The consequences for scrutiny and legislative power are profound and run in opposite directions. Congress is a genuine law-making body in its own right: its powerful, well-staffed standing committees can rewrite or kill legislation, conduct searching investigations of the executive, and develop independent expertise, and because individual members are not bound to the executive they can and do defy it. The UK Parliament, by contrast, is better understood as a body that legitimises and scrutinises the legislation the executive brings forward than as one that independently makes law; its select committees have grown in influence but lack the legislative teeth of their American counterparts, and the government's control of the Commons timetable and the loyalty of its majority mean that ministers usually get their way.

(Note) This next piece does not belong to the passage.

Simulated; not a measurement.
{"material": "amorphous Si₅₇Al₃₄Y₉ oxide", "family": "silicate glasses and oxynitrides", "design": {"base": "Si", "second": "Y", "second_percent": 9, "third": "Al", "third_percent": 34, "fourth": null, "fourth_percent": 0, "nitrogen": 0}, "nominal_atomic_percent": {"Al": 12.21, "O": 64.09, "Si": 20.47, "Y": 3.23}, "method": "One cell of this glass, which learned potentials quenched from the melt and DFT then relaxed. One cell's values scatter about the glass's. Springs kept the hot anions from pairing. So fast a quench leaves more disorder than a real glass has, and the composition may really crystallise or unmix. VASP then calculated the cells in r²SCAN+rVV10 at one k-point, without spin. A cell counts as relaxed if no force is over 0.15 eV/Å. A learned potential proposes how the ions follow a strain or a field, and directions in which it slides are pinned. That can leave one cell's modulus a fifth too high. The moduli are Voigt's averages, an upper bound. Neighbours are counted within 1.32 times the cation's usual distance to its three nearest anions, and their means are over the cations. The mean bond length averages each kind of bond's median. The formation energy is from the elements' crystals and molecules, whose runs had their own cutoff and k-meshes, with no correction. The electrons' responses are plain r²SCAN's. The spectrum is of independent electrons on a finer mesh, with the empty bands raised by HSE06's shift. Tauc's line is fitted where α is 30,000 to 200,000 per cm, and no gap is given where it ends well below the cells' lowest transitions. The index is at 633 nm, from ε∞ in a finite field, with that spectrum's dispersion.", "check_against_measurements": {"summary": "Against measurements on dense films and bulk glasses of oxides and oxynitrides, this method's mean error, and its root-mean-square error in a change, were: density 1% low and 5% (45 cases); Young's modulus 18% low and 21% (29 cases); index 1% high and 3% (34 cases); dielectric constant κ 3% low and 37% (76 cases); Tauc gap 13% low and 23% (31 cases, and 1 with no value). Over amorphous materials of all sorts, they were 1% high and 2% for 50 bond lengths, and 1% high and 13% for 53 coordination numbers. No formation energy or thermal conductivity was compared.", "properties": {"density": {"bar": "met", "least_change_taken_as_resolved": "12%"}, "Young's modulus": {"bar": "missed, with an error in a change of 21% (23% among films), against a bar of 11% and 64% for predicting no change", "least_change_taken_as_resolved": "26%"}, "refractive index": {"bar": "missed, with an error in a change of 4.1% among films, against a bar of 3.5% and 19% for predicting no change", "least_change_taken_as_resolved": "7%"}, "dielectric constant κ": {"bar": "missed, with an error in a change of 37% (45% among films), against a bar of 15% and 90% for predicting no change", "least_change_taken_as_resolved": "57%"}, "Tauc gap": {"bar": "missed, with an error in a change of 23%, against a bar of 9% and 39% for predicting no change", "least_change_taken_as_resolved": "26%"}, "mean bond length": {"bar": "missed, with an error in a change of 2.7% among films, against a bar of 2% and 22% for predicting no change", "least_change_taken_as_resolved": "4%"}, "mean coordination number": {"bar": "missed, with an error in a change of 13% (15% among films), against a bar of 10% and 69% for predicting no change", "least_change_taken_as_resolved": "17%"}}}, "atoms_in_the_cell": {"Al": 12, "O": 66, "Si": 21, "Y": 4}, "density_g_per_cm3": 2.854, "youngs_modulus_gpa": 78.817, "mean_coordination": 4.243, "mean_bond_length_angstrom": 1.778, "formation_energy_ev_per_atom": -3.106, "bulk_modulus_gpa": 54.979, "shear_modulus_gpa": 31.25, "failures": [], "structure_from_the_learned_potential": {"cubic_cell_side_angstrom": 11.144, "positions_angstrom": {"Al": [[2.184, 9.786, 3.139], [5.316, 1.053, 1.529], [6.299, 7.3, 9.642], [9.005, 10.422, 7.765], [7.05, 3.318, 0.63], [10.315, 3.318, 8.201], [0.496, 0.135, 5.69], [4.295, 4.159, 10.702], [8.574, 1.311, 2.17], [9.506, 1.527, 5.803], [5.578, 1.5, 9.378], [6.606, 0.652, 6.379]], "O": [[9.516, 2.841, 9.696], [3.01, 1.228, 9.139], [9.244, 9.041, 10.72], [7.081, 3.918, 7.31], [6.92, 1.821, 1.717], [7.168, 8.365, 8.545], [5.374, 8.263, 6.559], [1.711, 5.674, 9.409], [4.661, 4.558, 6.832], [3.475, 7.281, 8.308], [5.75, 10.956, 9.972], [1.668, 9.392, 1.606], [2.341, 4.857, 5.677], [1.519, 10.421, 4.582], [6.003, 5.869, 8.723], [8.774, 8.374, 3.854], [3.287, 10.179, 10.775], [2.327, 7.796, 10.75], [9.269, 1.309, 0.488], [2.593, 3.135, 7.501], [7.87, 7.578, 6.124], [5.217, 10.344, 1.347], [4.526, 1.598, 0.036], [5.159, 8.378, 10.441], [5.547, 4.175, 0.865], [9.708, 3.015, 6.626], [9.146, 2.566, 3.344], [0.032, 3.956, 4.49], [3.621, 5.708, 3.572], [7.716, 8.913, 1.549], [3.86, 9.798, 3.568], [9.465, 6.939, 1.161], [7.397, 6.957, 10.923], [4.025, 5.84, 10.527], [10.81, 7.247, 9.783], [0.542, 2.245, 8.748], [5.125, 3.419, 9.237], [0.38, 2.449, 2.222], [7.824, 1.597, 5.605], [10.942, 1.429, 4.688], [3.081, 7.376, 5.623], [2.72, 3.3, 10.845], [5.971, 3.466, 4.125], [1.703, 0.782, 6.805], [10.115, 9.231, 8.251], [10.823, 4.957, 11.055], [8.729, 10.932, 2.975], [1.683, 1.018, 0.287], [5.145, 7.765, 2.315], [6.469, 9.718, 3.609], [9.662, 6.062, 4.863], [3.68, 2.57, 5.219], [4.389, 1.627, 2.862], [7.436, 10.157, 6.752], [5.604, 1.163, 7.658], [10.493, 5.161, 2.474], [7.103, 2.194, 10.309], [1.075, 6.448, 4.125], [8.443, 4.335, 0.968], [7.259, 5.994, 4.079], [8.62, 0.453, 8.98], [10.579, 4.995, 8.394], [3.243, 9.581, 7.022], [10.067, 0.008, 6.496], [0.628, 9.686, 10.299], [5.465, 0.814, 5.016]], "Si": [[8.623, 1.571, 10.112], [4.893, 9.889, 10.76], [3.364, 3.801, 6.286], [1.958, 9.31, 0.002], [10.926, 5.482, 3.992], [2.592, 6.121, 4.709], [0.12, 5.739, 9.609], [8.421, 7.96, 0.451], [7.988, 9.519, 3.011], [2.934, 6.695, 9.742], [3.772, 8.08, 6.93], [10.78, 2.666, 3.579], [1.926, 1.812, 8.07], [4.981, 2.21, 4.243], [6.905, 8.54, 7.005], [2.933, 1.676, 10.736], [9.7, 5.355, 1.086], [5.182, 9.278, 2.71], [5.771, 4.457, 8.049], [10.507, 8.82, 9.734], [8.344, 7.043, 4.68]], "Y": [[5.501, 5.672, 2.684], [0.202, 2.553, 0.11], [3.532, 11.1, 5.701], [7.802, 3.911, 5.37]]}}, "structure_relaxed_by_dft": {"cubic_cell_side_angstrom": 11.06, "positions_angstrom": {"Al": [[2.125, 9.511, 3.178], [5.286, 1.037, 1.53], [6.231, 7.22, 9.634], [8.941, 10.437, 7.574], [6.999, 3.282, 0.649], [10.157, 3.24, 8.003], [0.474, 0.108, 5.615], [4.209, 4.072, 10.67], [8.574, 1.332, 2.186], [9.375, 1.537, 5.354], [5.487, 1.456, 9.321], [6.49, 0.64, 6.327]], "O": [[9.39, 2.834, 9.551], [2.942, 1.168, 9.08], [9.121, 8.99, 10.526], [7.116, 3.826, 7.429], [6.898, 1.795, 1.757], [7.102, 8.274, 8.539], [5.383, 8.087, 6.494], [1.652, 5.586, 9.297], [4.723, 4.463, 6.771], [3.453, 7.146, 8.237], [5.704, 10.837, 9.897], [1.599, 9.244, 1.619], [2.357, 4.977, 5.782], [1.482, 10.173, 4.615], [5.942, 5.784, 8.74], [8.748, 8.331, 3.859], [3.233, 10.104, 10.747], [2.248, 7.718, 10.643], [9.188, 1.325, 0.479], [2.586, 3.099, 7.459], [7.902, 7.513, 6.151], [5.192, 10.255, 1.358], [4.472, 1.55, 0.04], [5.054, 8.273, 10.383], [5.481, 4.097, 0.89], [9.639, 2.946, 6.382], [9.17, 2.483, 3.534], [0.245, 3.996, 4.419], [3.681, 5.677, 3.64], [7.745, 8.981, 1.545], [3.814, 9.67, 3.554], [9.436, 6.958, 1.135], [7.291, 6.924, 10.962], [3.929, 5.749, 10.507], [10.673, 7.205, 9.544], [0.479, 2.199, 8.613], [5.036, 3.352, 9.203], [0.302, 2.587, 2.079], [7.673, 1.592, 5.55], [0.031, 1.437, 4.556], [3.045, 7.478, 5.573], [2.637, 3.211, 10.781], [5.918, 3.454, 4.084], [1.676, 0.727, 6.744], [10.072, 9.266, 8.073], [10.678, 4.956, 10.912], [8.753, 10.909, 3.073], [1.587, 0.953, 0.302], [5.2, 7.693, 2.328], [6.45, 9.694, 3.62], [9.706, 6.062, 4.875], [3.58, 2.644, 5.125], [4.306, 1.636, 2.806], [7.333, 10.072, 6.695], [5.489, 1.152, 7.602], [10.414, 5.184, 2.468], [7.011, 2.158, 10.258], [1.152, 6.501, 4.039], [8.368, 4.316, 1.031], [7.28, 5.94, 4.103], [8.538, 0.454, 8.868], [10.446, 4.914, 8.23], [3.385, 9.552, 7.138], [9.891, 0.046, 6.214], [0.591, 9.618, 10.189], [5.333, 0.82, 4.971]], "Si": [[8.529, 1.557, 10.012], [4.837, 9.792, 10.704], [3.342, 3.814, 6.262], [1.891, 9.226, 0.014], [10.933, 5.505, 3.954], [2.624, 6.159, 4.719], [0.055, 5.687, 9.436], [8.362, 7.963, 0.45], [7.979, 9.502, 3.045], [2.873, 6.599, 9.671], [3.794, 8.025, 6.927], [10.859, 2.709, 3.545], [1.893, 1.771, 7.99], [4.883, 2.225, 4.191], [6.88, 8.449, 6.994], [2.866, 1.576, 10.683], [9.624, 5.36, 1.077], [5.171, 9.207, 2.724], [5.751, 4.37, 8.062], [10.399, 8.785, 9.555], [8.363, 6.995, 4.699]], "Y": [[5.529, 5.602, 2.688], [0.199, 2.577, 11.045], [3.469, 10.947, 5.658], [7.684, 3.892, 5.425]]}}, "run_times": ["melt and quench on the learned potential PET-MAD-S 1.6 (with VASP's single points, to correct its pressure), 6 runs (103 atoms): 3,247 to 7,790 s each on 4 vCPUs (AMD EPYC, Intel Xeon).", "r²SCAN+rVV10 relaxation in VASP, 6 runs (103 atoms): 328 to 779 s each on 16 vCPUs (AMD EPYC, Intel Xeon).", "r²SCAN response to a field in VASP, 4 runs (103 atoms): 1,106 to 2,742 s each on 16 vCPUs (AMD EPYC).", "r²SCAN+rVV10 force constants in VASP, 4 runs (103 atoms): 347 to 808 s each on 16 vCPUs (AMD EPYC, Intel Xeon).", "r²SCAN+rVV10 elastic constants in VASP, 6 runs (103 atoms): 733 to 2,165 s each on 16 vCPUs (AMD EPYC, Intel Xeon).", "HSE06 levels in VASP, 4 runs (103 atoms): 85 to 209 s each on 16 vCPUs (AMD EPYC, Intel Xeon).", "r²SCAN optical spectrum in VASP, 4 runs (103 atoms): 322 to 644 s each on 16 vCPUs (AMD EPYC, Intel Xeon)."]}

The trade-off is the familiar one: Congress's independent power makes it a formidable check but a frequent source of deadlock, whereas Parliament's subordination to the executive makes for efficient government but weaker legislative scrutiny — a contrast that a structural analysis traces directly to separation versus fusion.
| Feature | US President | UK Prime Minister |
|---|---|---|
| Selection | Elected indirectly via the Electoral College | Leader of the majority party, appointed by the monarch |
| Role | Head of state and head of government | Head of government only |
| Term | Fixed four-year term (maximum two under the 22nd Amendment) | No fixed term in practice; subject to confidence and party |
| Cabinet | Appointed from outside Congress; individually accountable to the President | Drawn from Parliament; bound by collective responsibility |
| Legislative control | None — cannot command Congress | High — through party discipline and a Commons majority |
| Removal | Impeachment only (rare) | Vote of no confidence; party leadership challenge; resignation |
The paradox here is that the President has greater formal powers (commander-in-chief, veto, executive orders, pardon) yet faces stronger institutional constraints (a potentially hostile Congress, judicial review, federalism), whereas the PM has fewer formal powers but in practice wields greater day-to-day authority through control of a disciplined parliamentary majority. Lord Hailsham's phrase "elective dictatorship" captures the argument that a PM commanding a large Commons majority faces fewer effective checks than a US President; yet the PM's power is contingent on retaining party confidence, as the removals of Margaret Thatcher (1990), Boris Johnson (2022) and Liz Truss (2022) show, whereas a President serves a fixed term. Richard Neustadt's insight that presidential power is fundamentally "the power to persuade" rather than to command underscores the contrast: the President must bargain with institutions he cannot control, while the PM can usually rely on the whip. Each executive is strongest under unified/majority control and weakest under divided government (US) or a minority/coalition and party rebellion (UK).